Lombrage and Colon encountered no resistance as they served their soon-to-be ex-neighbors across the hall a document ordering them to cease operations, and turn over computers and financial records. Then they were off to Suite 407, one floor up, where a similar racket was abuzz.

Next stop: a five-story building about twenty blocks north at 3401 NW 82nd Avenue. By the time they arrived, however, telemarketers and managers had split from a large ground floor office. Lombrage says they left the telephones and terminals, but took the server. "The security guards said everyone just ran out of there," Lombrage recounts.

George Duque experiences the problem known as "too many dogs"
Jonathan Postal
George Duque experiences the problem known as "too many dogs"

Over the next two weeks, the detectives and FTC agents closed down three more phone banks in the Doral area. They served restraining orders to several defendants instructing them to cease operations and fill out forms detailing their financial assets, real estate holdings, and other possessions such as automobiles.

One of the FTC's lead investigators on the case is Lew Freeman, a private Coconut Grove-based forensic accountant with much experience in federal fraud cases. Freeman says the scam started sometime in 2003 with the establishment of several companies, including Call Center Express and Pro Line Card LLC. Most of the eleven defendants named thus far are Guatemalan. They include: Edgar Alirio Gonzalez and Pablo Jose Martinez (Call Center Express, Inc.); Carlos Felipe Mendez and Julio Cesar Sandoval (Pro Line Card, LLC, among others). Lombrage says the owners of Abreu Advertsing, Liens and Rafael Abreu, who helped make and advertise the cards, are Cuban-Americans. Freeman notes that another defendant, a 33-year-old former bank executive named Jose Armando Llort, is a fugitive from Guatemala, where he is charged with embezzling several million dollars from the Banco de Credito Hipotecario Nacional.

Investigators believe the seven operations closed down thus far were bringing in $600,000 per month. But they suspect there are other "franchises" out there. "I think we got the tip of the iceberg," Freeman surmises.

====

● **What is required**
According to the passage on the phone bank investigation, how much money per month do investigators believe the seven closed operations were bringing in?

====

Computed values

compound; symmetry; theory; result
AlAu6P3; P-1, No. 2; r2SCAN+rVV10; "density 12.04 g/cm³; energy above competing phases 66 meV/atom; cohesive energy 3.85 eV/atom; states at Fermi level 0.18 per eV per atom"
Ni3CoMn3Mg; P4/nmm, No. 129; r²SCAN; "density 7.11 g/cm³; energy above competing phases 21 meV/atom; cohesive energy 3.99 eV/atom; states at Fermi level 0.17 per eV per atom"
Pd2AgS3; P-3m1, No. 164; r²SCAN; "density 6.25 g/cm³; energy above competing phases 31 meV/atom"
TiCuTeO5; P-1, No. 2; r2SCAN+rVV10; "density 5.59 g/cm³; energy above competing phases 65 meV/atom; cohesive energy 5.06 eV/atom"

====

● **Output**
$600,000 per month